Ministerial and private pensions gap revealed

THE ENORMOUS gap between ministerial pensions and private pensions has been dramatically outlined in research which shows a self-employed person would have to pay €20,000 each month into their pension fund to achieve a pension equal to that of a minister.

A TD only has to serve as a minister for 10 years before he is entitled to his full €114,600 annual, index-linked pension upon retirement. Ministers are also fully entitled to retire aged 50 and are not obliged to wait until 65 before they can claim their entitlement.

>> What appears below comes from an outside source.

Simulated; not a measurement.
{"formula": "CsNpBS4", "space_group": "P2_1/m", "property": "effective masses", "method": {"name": "r²SCAN without spin–orbit coupling or phonons, as the bare bands' conductivity masses, averaged over each edge's carriers at 300 K", "program": "The DFT code and BoltzTraP2 26.3.1", "known_error": "We have no test on magnets or on bands as narrow as its electrons', whose masses depend strongly on the functional, and whose real carriers often hop as small polarons."}, "notes": ["A carrier's mass is the harmonic mean over directions.", "The distance to the next band is the least at one k-point, among the states within 0.1 eV of the edge.", "A density-of-states mass is that of one band with both spins which would hold as many carriers.", "The moments are held in their order, which a real crystal may have lost at 300 K. Another order, even of nearly the same energy, can halve or double a heavy mass.", "Values are capped at 50 mₑ. A heavier mass is only rough, and the interpolation's noise can make it far too light.", "In reality an actinide's 5f bands are much changed by spin–orbit coupling and by correlation, which are left out, so the figures for any edge that is made of them are only a rough guide.", "Coordinates of k are in the reciprocal axes of the conventional cell.", "The remaining notes are on the crystal's structure and ground state.", "A partly filled 5f shell has several states in r²SCAN, and a calculation can end in one that is up to 0.1 eV per atom above the lowest, with another gap and another ranking of the magnetic orders.", "The ground state's moments on neptunium are the spins alone, without the orbital moments that spin–orbit coupling brings. The real moments on neptunium, and their order, may be quite different, or they may vanish.", "r²SCAN puts the filled 5f levels of neptunium too high and the empty ones too low, so the real gap may be much wider than r²SCAN's.", "r²SCAN can choose the wrong magnetic order, or give one to a crystal that really has none."], "caution": "Some of these results are doubtful; see the notes after them.", "values": {"electron_mass_mₑ": 8.3, "electron_masses_by_direction_mₑ": {"along a": 4.9, "along b": 6.6, "normal to the ab plane": "over 50"}, "electron_density_of_states_mass_mₑ": 6.4, "effective_density_of_conduction_states_at_300_K_per_cm3": 4.1e+20, "conduction_bottom_at": "Γ", "distance_to_the_next_conduction_band_of_its_spin_eV": 0.0, "distance_to_the_conduction_bottom_of_the_other_spin_eV": 0.83, "hole_mass_mₑ": 2.3, "hole_masses_by_direction_mₑ": {"along b": 1.2, "along a": 2.1, "normal to the ab plane": "over 50"}, "hole_density_of_states_mass_mₑ": 4.4, "effective_density_of_valence_states_at_300_K_per_cm3": 2.3e+20, "valence_top_at": "Γ", "distance_to_the_next_valence_band_of_its_spin_eV": 0.0, "distance_to_the_valence_top_of_the_other_spin_eV": 0.14}, "structure": {"cell": {"a": 6.036, "b": 6.41, "c": 9.234, "beta": 106.06}, "sites": [["Cs", "2e", 0.2295, 0.25, 0.4345], ["Np", "2e", 0.6886, 0.25, 0.9539], ["B", "2e", 0.1485, 0.25, 0.8359], ["S", "2e", 0.1582, 0.25, 0.0479], ["S", "2e", 0.8395, 0.25, 0.7077], ["S", "4f", 0.3191, 0.0072, 0.8005]], "relaxed_in": "r²SCAN", "starting_structure": "a calculated one from the Alexandria database"}, "ground_state": {"method": "r²SCAN", "program": "dft", "energy_above_hull_meV_per_atom": 26, "magnetic_order": "ferromagnetic", "kind_of_order_is_decided_in_this_method": false}, "notes_on_the_results": {"notes": ["Electrons, whose edge lies at Γ: 4.89 mₑ along a, 6.56 along b and 260 normal to the ab plane, with a harmonic mean of 8.31. Their density-of-states mass, that of one band with both spins which would hold as many carriers as all their valleys do, is 6.40 mₑ. At the edge's own wavevector, the next band of its spin lies 0.08 eV higher. Among the states within 0.1 eV of the edge, that vertical distance falls to zero. The other spin's edge lies about 0.83 eV higher.", "Holes, whose edge lies at Γ: 1.23 mₑ along b, 2.09 along a and 220 normal to the ab plane, with a harmonic mean of 2.31. Their density-of-states mass, that of one band with both spins which would hold as many carriers as all their valleys do, is 4.44 mₑ. At the edge's own wavevector, the next band of its spin lies 0.01 eV lower. Among the states within 0.1 eV of the edge, that vertical distance falls to zero. The other spin's edge lies about 0.14 eV lower.", "HSE06 puts the conduction bottom at zone-boundary point k = (0, 0, 0.5), so the electrons' masses may differ from these.", "HSE06 puts the valence top at zone-boundary point k = (0, 0, 0.5), so the holes' masses may differ from these.", "The gap of these bands, 0.80 eV, is well under HSE06's, 1.63, so their edges may be other states than the real ones, or have other shapes.", "The remaining notes are on the crystal's structure and ground state.", "The magnetic order is undecided, since the lowest states are too close to rank with confidence."]}, "run_times": {"this_property": ["r²SCAN single point with band energies, 6 runs (14 atoms, 120 k-points, spin-polarised): from 46 s (bands at 320 k-points) to 2.1 min (bands at 267 k-points) on 16 vCPUs, summing to 8.0 min.", "BoltzTraP2, band interpolation and Boltzmann transport (14 atoms, 14 bands, 775 irreducible k-points): 37 s on 4 vCPUs (AMD EPYC).", "Together these used 2.2 vCPU-hours."]}}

Having viewed the research completed by the Independent Trustee Company (ITC), Irish Brokers Association (IBA) has slammed the Government’s policy on pensions saying the contrast between Government perks and self-employed entitlements was staggering.

The ITC research shows it would cost a self-employed person €35,000 per month over 10 years to generate enough money to retire at 50 on a €114,600 pension.

If the same person was to hold off on retirement until he was 65, it would still cost him €20,000 per year over 10 years to retire on a similar annual salary.

CEO of the Irish Brokers Association Ciaran Phelan said that it is astonishing that taxpayers are paying such vast amounts towards ministerial pensions, yet politicians have suggested that private sector tax relief on pensions could be dramatically reduced. He said the contrasting attitudes “makes no sense whatsoever”.

“At one end of the spectrum you have the politician’s pension scheme with its enormous pension benefits and massive taxpayer subsidy. And at the other end is the self-employed guy whose pension plan is under-funded and poorly subsidised. Current policy is to reduce the subsidy to the self-employed guy further whilst leaving the pension benefits of ministers untouched. In a fair society, this makes no sense whatsoever,” he said.

The Independent Trustee Company (ITC), who completed the research, stated that one minister’s pension entitlements would cost the taxpayer up to €6.9m, if the minister was to retire at 50. If the minister was to retire at 65, as is more normal, the taxpayer would still have to provide €3.9m over the course of his retirement.